The world is full of humor, happiness and wonder.
The world is also doomed by ridiculous amounts of greed, hypocrisy and suffering.
Here, the two interact in harmony.

Thursday, November 30, 2006

When a Product Becomes Irrelevant

Everyone has seen those commercials where a group of hipsters demonstrate how incredibly free, exuberant and insanely hip their lives are. They're either playing Frisbee golf while wearing trendy sweaters and scarves or riding ultra-cool scooters while racing through traffic-free downtown streets, also wearing trendy sweaters and scarves. At the end you discover that the commercial was for a product that never even appeared prominently in the ad. Something like underwear or cola or hair care products. You are left scratching your head saying, "What was THAT all about?"

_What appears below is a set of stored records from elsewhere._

DFT results

## BaCuSF, film, in (100) orientation,, about 8 Å thick, with H for the outermost F
HLE17 results
valence band maximum below the vacuum level: 4.9 eV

Calculated properties

compound	system	theory	transition-state interatomic distance of the Ga–P bond made in the reaction [angstrom]	transition-state interatomic distance of the Ga–H bond made in the reaction [angstrom]	d(P–H) at the TS (bond cleaved) [angstrom]	lower bound on the size of the imaginary frequency along the reaction coordinate at the TS [cm^-1]
H-passivated GaP(001) with a 2×2 reconstruction	reaction GaCH3(g) + H* → GaH(CH3)* (insertion in a surface bond) at a surface P atom, one H atom per surface dimer, 1.18 nm² supercell	r²SCAN+rVV10	3.24	1.75	1.73	462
Simulation summary

Calculations on a free-standing HfO2 slab (parent phase: polar orthorhombic Pca21, orientation: (100), cation layers: 8) (polar axis ∥ c, adsorbate-free) with r2SCAN+rVV10 (remark: not checked against measurements; the k-mesh can miss a band edge) yield an ionisation potential averaged over the two faces of 7.67 eV, a mean of the top- and bottom-surface EAs of 3.38 eV and a theoretical band gap E_g (counting any surface states) of 4.29 eV.

With HSE06 on r2SCAN+rVV10 geometries, we obtain for a vacuum-separated Hf0.5Zr0.5O2 (011) slab containing 3 cation planes and constructed from the antipolar orthorhombic structure (space group Pbca) (10.0 x 5.2 x 5.1 Å reference cell for hkl, interleaved Hf and Zr planes, uncovered surfaces) (remark: not checked against measurements; the film left that phase as it relaxed, and what it became depends on the search; the k-mesh can miss a band edge) an ionisation energy on the higher-vacuum-level side of 7.78 eV, an ionisation energy I measured to the lower of the slab's two vacuum levels of 7.10 eV, a higher-vacuum-level-side electron affinity of 2.84 eV, an electron affinity E_ea of the termination with the lower vacuum energy of 2.17 eV and a theoretical band gap E_g (counting any surface states) of 4.93 eV.

Calculations on a free-standing ZrO2 slab (parent phase: polar orthorhombic Pca21, orientation: (111), cation layers: 5) (c-axis polarization, substitution of 2 F for one O on both sides of the slab (2 per side, cell area 46 Å²)) with r2SCAN+rVV10 (remark: the same calculation in HSE06 missed its lab check; it may have no barrier to the lower form; only metastable; the k-mesh can miss a band edge) yield an ionization energy from the bulk VBM at the positive polar surface of 8.25 eV and a bulk-referenced IP on the negative side of the polarization of 9.55 eV.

r2SCAN run on LaRu2Ga3 (P6/mmm), Ge substituting for Ga, 1 in 18 finished: substitution energy E_sub = 0.19 eV
LDA run on triclinic Sn₂Ge₂SSe₇ (P1, No. 1), chlorine substitutional on selenium (site 6 of 7), substitution level 1/14 (remark: doubtful: it includes the strain energy of another functional's geometry) finished: substitution energy E_sub = -1.15 eV
PBEsol run on UCo2Ge2 (I4/mmm), Cu substituting for Co, 1 in 10 finished: average distance from the impurity site to the 4 nearest atoms = 2.333 angstrom
PBEsol run on monoclinic Pd₂NiGe₄ (C2/m, No. 12) finished: volume per atom = 16.2 Å^3/atom
RS-DDH run on rhombohedral KNaSr₂Cl₆ (R3, No. 146) finished: computed largest gap near E_F = 8.690 eV, computed energy gap between occupied and unoccupied states = 8.690 eV
r2SCAN run on trigonal Pd₂Si (P31m, No. 157), tin substitutional on palladium (4-fold site), substitution level 1/18 finished: DOS within ~0.4 eV of E_F = 0.236 states/eV per atom
PBEsol run on tetragonal VIr, palladium substitutional on vanadium, substitution level 1/16 finished: spin polarization near the Fermi level = -1.10 %, net magnetic moment of the simulation cell (spin only) = 1.564 Bohr magnetons, largest single-site spin moment (m_max) = 0.554 Bohr magnetons
PET-OMat-S (machine-learned potential) run on orthorhombic Sc₇Rh₂Se₂ (Imm2, No. 44) finished: G_Hill = 35.17 GPa, VRH Young's modulus = 92.17 GPa, VRH Poisson's ratio = 0.310, polycrystalline longitudinal elastic wave velocity v_l = 5.061 km s⁻¹, shear sound speed (polycrystalline) = 2.654 km s⁻¹, elastic Debye temperature θ_D = 322.9 K
r2SCAN run on Sc2TaNbGe2 (P-4m2), (001) surface, 7.4 Å film finished: surface energy per unit area = 1.14 J m-2
HSEsol run on cubic LaNiBi (F4̄3m, No. 216), (110) face, 9.4 Å slab finished: computed minimum vertical band gap = 0.760 eV
r2SCAN run on monoclinic AlNb₂W₅ (Pm, No. 6) finished: bulk modulus = 249 GPa
LDA run on Ni3Ti-type TiPt₃ finished: DOS within ~0.4 eV of E_F = 0.598 states/eV per atom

Of course corporations no longer sell products. They sell images and lifestyles. They tell you virtually nothing about the product itself and more about the type of life you will have if you buy it. Many times they tell you as little about the product they are selling as possible.

Could this be because they have nothing else to offer? Like a guy who drives a Hummer, perhaps they are trying to compensate for what they don't have. After all, they are probably thinking, it's just shampoo. With hundreds of options on shampoo, or virtually every product, most producing fairly similar results, why would someone choose one over the other?

Take light beer. Anyone who tells you that they have a preference over Bud Light, Miller Lite or Coors Light is kidding themselves. They all taste remarkably similar. The only way to separate themselves is by advertising and brand loyalty/recognition.

Even when Coors says that its beer tastes better because it "brewed cold and shipped cold" it has everything to do with its Rocky Mountain refreshment image and nothing to do with actual taste.

Or say you set 10 pairs of jeans out in front of someone – all similar in price and quality. What could make someone choose one over the other? Perhaps the image and branding the corporation has spent so much on to create. Toss in some brand familiarity and perhaps some trendy swing dancers in a commercial and suddenly one pair of jeans seems more desirable than the next.

The same could be said for virtually every product. Take away the global onslaught of ads, the theme stores and the athlete endorsements (actually athletes don't really endorse products as much as they appear in non-speaking roles, usually sweating profusely, extremely hungry or running up the stairs of an empty stadium) and Nike becomes any old company selling overpriced shoes made in overseas sweatshops.

But a Swoosh magically increases the value of footwear by 200 percent. After all, the Nike Swoosh tells you everything about what kind of athlete you can be or what kind of active, bold and aggressive lifestyle you can achieve. But nothing about shoes.